* _THE PROBLEM_
Scan the lines below; pull out those with "bandgap".
___ PROVIDED MATERIAL ___
Simulation summary

- InMnGaBr6 in P312: B3LYP computed bandgap 2.22 eV
- Ti4Rh4AsP3 in P-43m: DD-PBE0 computed bandgap 1.17 eV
___
* _TASK SOLUTION_
- InMnGaBr6 in P312: B3LYP computed bandgap 2.22 eV
- Ti4Rh4AsP3 in P-43m: DD-PBE0 computed bandgap 1.17 eV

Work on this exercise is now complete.